*Page extract*.
PDFsharp & MigraDoc Foundation

PDFsharp - A .NET library for processing PDF & MigraDoc Foundation - Creating documents on the fly
It is currently Thu Jul 18, 2024 2:31 pm

All times are UTC


Forum rules


Please read this before posting on this forum: Forum Rules



Post new topic Reply to topic  [ 10 posts ] 
Author Message
PostPosted: Wed May 19, 2010 2:52 pm 
Offline

Joined: Wed May 19, 2010 2:40 pm
Posts: 5
Apologies if this has been dealt with before. I searched the forum for 'large image' 'split image' and other key words describing what I think I am dealing with but did not find an answer.

Need to extract images from a PDF file. Used the PdfSharp Extract Image example as a starting point. Even added the ability to extract TIFF files with the use of libtiff.

Things were working great. Until a large image was encountered. It is packed differently in the PDF.

*Prompt*.
Which timestamps (weekday, date and time) does the forum thread about extracting images from a PDF file contain? List all of them in order of appearance.

*Given information*.

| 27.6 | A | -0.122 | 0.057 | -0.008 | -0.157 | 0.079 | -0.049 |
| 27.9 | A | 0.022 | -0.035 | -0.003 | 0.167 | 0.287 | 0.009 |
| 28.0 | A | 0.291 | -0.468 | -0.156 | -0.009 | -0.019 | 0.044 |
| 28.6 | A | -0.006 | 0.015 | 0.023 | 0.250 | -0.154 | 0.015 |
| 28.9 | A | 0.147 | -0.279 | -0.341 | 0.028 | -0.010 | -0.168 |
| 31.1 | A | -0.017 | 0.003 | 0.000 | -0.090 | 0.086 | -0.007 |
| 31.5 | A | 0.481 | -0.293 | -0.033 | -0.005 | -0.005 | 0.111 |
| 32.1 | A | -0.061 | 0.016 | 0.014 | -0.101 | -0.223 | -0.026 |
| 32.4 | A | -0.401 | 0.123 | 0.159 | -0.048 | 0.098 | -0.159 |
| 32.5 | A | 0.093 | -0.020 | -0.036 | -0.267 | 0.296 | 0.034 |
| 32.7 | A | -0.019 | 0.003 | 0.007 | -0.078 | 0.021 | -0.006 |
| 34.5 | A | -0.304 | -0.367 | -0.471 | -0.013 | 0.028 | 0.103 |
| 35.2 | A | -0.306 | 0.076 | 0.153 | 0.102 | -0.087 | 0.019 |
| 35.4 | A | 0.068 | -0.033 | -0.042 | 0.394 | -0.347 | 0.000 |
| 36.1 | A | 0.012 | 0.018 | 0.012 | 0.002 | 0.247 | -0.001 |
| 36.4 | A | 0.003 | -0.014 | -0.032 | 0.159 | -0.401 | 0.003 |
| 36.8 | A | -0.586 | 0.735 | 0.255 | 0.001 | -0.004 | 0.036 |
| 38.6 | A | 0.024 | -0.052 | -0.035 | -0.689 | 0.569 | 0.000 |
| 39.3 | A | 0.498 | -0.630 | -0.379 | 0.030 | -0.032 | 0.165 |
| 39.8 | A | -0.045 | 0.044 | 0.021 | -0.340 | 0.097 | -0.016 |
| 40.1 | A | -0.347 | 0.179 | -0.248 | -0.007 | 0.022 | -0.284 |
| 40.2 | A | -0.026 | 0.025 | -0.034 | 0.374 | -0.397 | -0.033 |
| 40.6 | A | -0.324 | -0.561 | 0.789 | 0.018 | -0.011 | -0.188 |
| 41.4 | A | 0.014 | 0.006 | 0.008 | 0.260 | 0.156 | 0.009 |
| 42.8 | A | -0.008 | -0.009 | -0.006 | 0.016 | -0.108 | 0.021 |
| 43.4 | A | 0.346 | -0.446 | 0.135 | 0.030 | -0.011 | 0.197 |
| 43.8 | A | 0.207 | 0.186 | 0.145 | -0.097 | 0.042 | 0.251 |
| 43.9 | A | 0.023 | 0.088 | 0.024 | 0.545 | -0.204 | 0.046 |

*Output of the task*.
- Thu Jul 18, 2024 2:31 pm
- Wed May 19, 2010 2:52 pm
- Wed May 19, 2010 2:40 pm